Heard lawyer Ben Rottenborn argued that the only issue in the case is if Ms Heard can be held responsible for defamation because of her 2018 column and nothing else.
He claimed that there’s “ample evidence” that Mr Depp physically abused Ms Heard, but he noted that this notion is disputed, adding that non-physical abuse having occurred isn’t disputed.
If Mr Depp abused Ms Heard “even one time, then she wins. It’s that simple”, Mr Rottenborn said.
The lawyer made a motion to strike – requesting that the judge remove all or part of the evidence put forward by the plaintiff from the record.
He asked the court to “strike the plaintiff’s evidence and award summary judgment to Ms Heard”.

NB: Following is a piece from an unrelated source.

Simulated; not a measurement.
{"film": "amorphous In–Ga–Zn oxide (In:Ga:Zn = 3:1:2)", "defect": "one added H", "method": "Plane-wave PAW DFT in VASP 6.6.1, with the potentials In_d, Ga_d_GW, Zn, O and H, at 450 eV, in a periodic amorphous cell of about 72 metal atoms, made self-consistent at the one k-point (¼, ¼, ¼). Each run begins with a rough one in PBEsol, which in a charged cell gives a BRMIX warning, as it starts from neutral atoms. Every run is a single point at a structure that r²SCAN relaxed in our DFT code, in a cell that a learned potential had quenched. A defect's structure is a minimum from a search about one site. It needn't be the lowest there, nor its charge the stable one. The cell has one defect for about 100 O, and a uniform background cancels any charge. Its O are matched to the perfect film's by the least movement, which also names any vacant site, and a distance from the defect is from the nearest of that site and its H. r²SCAN and LAK are meta-GGAs, and HSE06 is a screened hybrid. A shift is a core electron's binding energy, as XPS sees it, less its element's mean in the perfect cell. An initial-state shift has no hole, and is that of the depth of r²SCAN's 1s level, for the metals too. A shift with the hole comes from the cost in total energy of taking an electron from one atom's O 1s, In 3d, Ga 2p or Zn 2p shell and out of the cell, while the valence electrons relax, without spin, and the atoms and the other core electrons are held. That cost less the 1s level's depth is set against its mean over eight O, or two atoms of that metal, drawn at random from the perfect cell, and the difference is added to the initial-state shift. A defect's cell is aligned with the perfect one on the levels of the half of the atoms that lie furthest from the defect. The atoms described are any hydroxyl's O, the nearest metal to any H on metal and, where electrons are trapped, the nearby metal or pair of metals whose spheres gain most s electrons in r²SCAN. Beside an H, those must also match the metals that hold the electrons in our DFT code. In a few per cent of traps, the second metal so chosen holds little of them. If that leaves no O or no metal, the most changed one is added, which is that within 4 Å whose 1s level the defect moves most, up or down. In, Ga and Zn count as bonded to O within 2.65, 2.35 and 2.5 Å, and to H within 2.45, 2.2 and 2.25, and H to O within 1.3.", "film's_making": "The film is modelled by 7 cubic, periodic and stoichiometric cells of 168 atoms, with no surface and no hydrogen of their own. A learned potential cooled each from a melt, at 10 K/ps from 1,900 to 700 K, at no pressure. 1 more of this film's cells was dropped for beginning to crystallise. r²SCAN relaxed the cells to zero pressure, though a cube keeps a shear stress of about 1 GPa, and aged them: it put a vacancy (neutral, and +2) or a proton at each O, or a hydride beside each metal atom, relaxed, undid that and relaxed again, and kept any form that was over 0.04 eV lower with no O–O or metal–metal bond. A wider search can still find lower ones. A sputtered or ALD film isn't made so, and its structure may differ.", "known_errors": "An initial-state shift can have the wrong sign beside a defect: in our first 450 or so defects, r²SCAN's hole added 0.4 to 1.0 eV at a hydroxyl, and took 0.3 to 1.0 eV from a metal with trapped electrons, 0.2 ± 0.1 from a hydride's metal and 0.1 ± 0.2 from an O beside a vacancy. Beside a charged defect that was alone, with no free carriers, the shifts would be roughly 0.2 eV higher for each positive charge and lower for each negative one, which can be 100% of them, and that isn't added. The few drawn atoms leave the zero of the shifts with a hole unsure by about 0.04 eV, or 8% of a shift of 0.5 eV. In five defects' cells, a cutoff of 600 eV or four k-points moved r²SCAN's shifts by at most 0.01 eV, or 2% of their mean size. Between gases, such shifts were within about 5% of those of PySCF with all electrons, though each metal had only two or three gases. No larger cell was tried, and no second code has repeated a film.", "lab_check": "Against hydroxyls' measured O 1s shifts in eight crystalline hydroxides and oxyhydroxides, r²SCAN's were 13% (0.15 eV) off on average, mostly too small, which passes our bar of 25%. LAK's were 11% off, and HSE06's 12%. In amorphous InGaZnO₄, ZnGa₂O₄ and ZnAl₂O₄, seven separations of O 1s from a metal's line, less the same in that metal's own oxide, were 78% (0.19 eV) off in r²SCAN, which misses that bar, though the sources themselves scatter by about 0.3 eV. The shifts of metal–metal bonds in GaSe and InSe had the right sign and were 33% too small, but are too few for a test. No shift at a vacancy or a hydride was checked.", "series": "XPS shifts: added H atoms in amorphous In–Ga–Zn oxide (In:Ga:Zn = 3:1:2)", "cell": {"name": "cell 1, site 99", "atoms_with_no_defect": "In36 Ga12 Zn24 O96", "side_Å": 12.97, "film's_density_g/cm³": 6.19}, "charge": "−1", "hydrogen_is": "a hydroxyl", "atoms_within_4_Å_of_the_defect_or_described_below,_by_their_numbers_in_this_cell,_xyz_in_Å": "H 168: 0.00 0.00 0.00; O 92: -0.15 -0.93 0.23; O 89: -0.71 1.32 1.63; O 81: -1.40 1.43 -1.24; O 111: 1.69 1.45 -0.94; In 17: -1.26 -0.85 2.10; In 29: 1.63 -2.00 -0.34; Ga 39: -1.10 2.47 0.24; Zn 57: -1.80 -1.98 -0.87; O 99: 1.77 -0.98 -2.25; In 6: 0.34 1.84 -2.43; Ga 47: 0.92 1.47 2.56; O 98: 2.06 0.08 2.34; O 112: -2.94 -1.40 0.69; O 108: -0.54 -3.39 -0.61; O 82: 3.42 -0.87 0.07; O 135: -2.06 -1.22 -2.63; O 85: 0.10 3.77 -0.27; O 121: 1.65 -3.02 1.60; O 80: 2.14 2.61 1.75; In 9: 3.28 0.47 -1.87; Zn 58: 1.75 -1.67 2.96; In 1: -2.94 0.68 -2.37; Zn 55: 2.17 3.20 -0.21; In 20: 0.03 4.64 -2.37", "about_this_form": ["In r²SCAN this form's highest filled level lies over the conduction edge or within 0.3 eV of it, so in a larger cell the band may take its electrons.", "Its H is bonded as at charge +1, and metals nearby trap the two further electrons. In HSE06 such forms nearly always lie over their site's form at +1, even with the Fermi level at the conduction edge."], "atoms": [{"line": "O 1s of atom 92", "is": "a hydroxyl's O", "neighbours_(and_how_many_O_each_metal_has)": "In at 2.15 Å (6 O), In at 2.17 Å (6 O), Zn at 2.25 Å (5 O); H at 0.970 Å", "from_the_defect_Å": 0.97, "in_the_perfect_film": "Zn at 2.14 Å (5 O), In at 2.14 Å (5 O), In at 2.17 Å (5 O), In at 2.21 Å (5 O)", "moved_from_there_Å": 0.43, "initial-state_shift_in_r²SCAN_eV": 0.77, "of_which_the_change_from_the_perfect_film_eV": 0.67, "shift_with_the_hole_eV": {"r²SCAN": 1.52, "LAK": 1.64, "HSE06": 1.52}}, {"line": "In 3d of atom 6", "is": "a metal with a share of the trapped electrons", "neighbours": "O at 2.05, 2.10 and 2.15 Å; nearest metal In at 2.81 Å", "from_the_defect_Å": 3.07, "in_the_perfect_film": "O at 2.07, 2.12, 2.12, 2.14 and 2.21 Å; nearest metal In at 3.21 Å", "moved_from_there_Å": 1.58, "s_electrons_gained_in_r²SCAN": 0.18, "initial-state_shift_in_r²SCAN_eV": 0.15, "of_which_the_change_from_the_perfect_film_eV": 0.38, "shift_with_the_hole_eV": {"r²SCAN": -0.55, "LAK": -0.61, "HSE06": -0.65}}, {"line": "In 3d of atom 20", "is": "a metal with a share of the trapped electrons", "neighbours": "O at 2.08, 2.11, 2.24 and 2.27 Å; nearest metal In at 2.81 Å", "from_the_defect_Å": 5.21, "in_the_perfect_film": "O at 2.05, 2.06, 2.19, 2.30 and 2.32 Å; nearest metal Zn at 2.94 Å", "moved_from_there_Å": 0.71, "s_electrons_gained_in_r²SCAN": 0.08, "initial-state_shift_in_r²SCAN_eV": 0.35, "of_which_the_change_from_the_perfect_film_eV": 0.04, "shift_with_the_hole_eV": {"r²SCAN": -0.25, "LAK": -0.31, "HSE06": -0.34}}], "other_atoms_within_4_Å": {"columns": "the atom (and its neighbours), its distance from the defect in Å, its initial-state shift in r²SCAN, and the change in that from the perfect film, in eV", "rows": ["O 89 (InGa2) 2.21 0.30 -0.17", "O 81 (In2Ga) 2.35 0.26 -0.07", "O 111 (In2Zn) 2.41 -0.62 0.12", "In 17 (6 O, was 5 O) 2.59 0.41 -0.36", "In 29 (6 O, was 5 O) 2.60 -0.43 -0.24", "Ga 39 (4 O) 2.71 0.24 -0.08", "Zn 57 (5 O) 2.81 0.11 0.33", "O 99 (In2Zn, was In3Zn) 3.02 -1.03 -0.64", "Ga 47 (4 O) 3.09 -0.10 -0.13", "O 98 (InGaZn) 3.12 -0.59 -0.43", "O 112 (In3Zn) 3.33 0.41 0.18", "O 108 (In2Zn2, was InGaZn2) 3.48 -0.37 -0.26", "O 82 (In3Zn) 3.53 -0.46 -0.15", "O 135 (In3Zn) 3.56 0.30 0.01", "O 85 (InGa2Zn) 3.79 0.04 -0.36", "O 121 (InGaZn) 3.80 -0.14 -0.05", "O 80 (In2GaZn) 3.80 -0.18 -0.31", "In 9 (6 O) 3.81 -0.36 -0.20", "Zn 58 (4 O) 3.82 -0.34 -0.02", "In 1 (5 O) 3.84 0.36 0.04", "Zn 55 (5 O) 3.87 -0.50 -0.05"]}, "initial-state_shifts_in_r²SCAN_of_the_cell's_95_O_other_than_a_hydroxyl's": {"mean_change_from_the_perfect_film_of_the_12_within_4_Å_eV": -0.18, "greatest_eV": {"here": 0.83, "at_the_same_sites_in_the_perfect_film": 0.81}, "number_over_+0.8_eV": {"here": 1, "at_the_same_sites_in_the_perfect_film": 1}}, "rough_addition_to_the_shifts_beside_the_defect_if_it_were_alone,_with_no_background_or_free_carriers,_as_a_point_charge_in_the_film's_calculated_static_permittivity_eV": -0.19, "mean_seconds_for_one_hole_on_16_vCPUs,_with_the_last_two_starting_from_r²SCAN's_orbitals": {"the start in PBEsol": 242, "r²SCAN": 388, "LAK": 489, "HSE06": 2569}, "run_times": ["r²SCAN ground state, with core levels and field gradients, in VASP, 2 runs (168 to 169 atoms): 432 to 529 s each on 16 vCPUs (AMD EPYC).", "single points with a core hole in r²SCAN, then LAK, then HSE06, in VASP, 3 runs (169 atoms): 3,067 to 4,435 s each on 16 vCPUs (Intel Xeon).", "LAK ground state, with core levels and field gradients, in VASP (169 atoms): 680 s on 16 vCPUs (AMD EPYC).", "HSE06 ground state, with core levels and field gradients, in VASP (169 atoms): 2,389 s on 16 vCPUs (AMD EPYC)."]}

In her 2018 op-ed, Ms Heard wrote that “like many women, I had been harassed and sexually assaulted by the time I was of college age. But I kept quiet — I did not expect filing complaints to bring justice. And I didn’t see myself as a victim”.
“Then two years ago, I became a public figure representing domestic abuse, and I felt the full force of our culture’s wrath for women who speak out,” she added at the time.
While Mr Depp isn’t named in the piece, his legal team argues that it contains a “clear implication that Mr Depp is a domestic abuser”, which they say is “categorically and demonstrably false”. Mr Depp is seeking damages of “not less than $50m”.
Ms Heard has filed a $100m counterclaim against Mr Depp for nuisance and immunity from his allegations.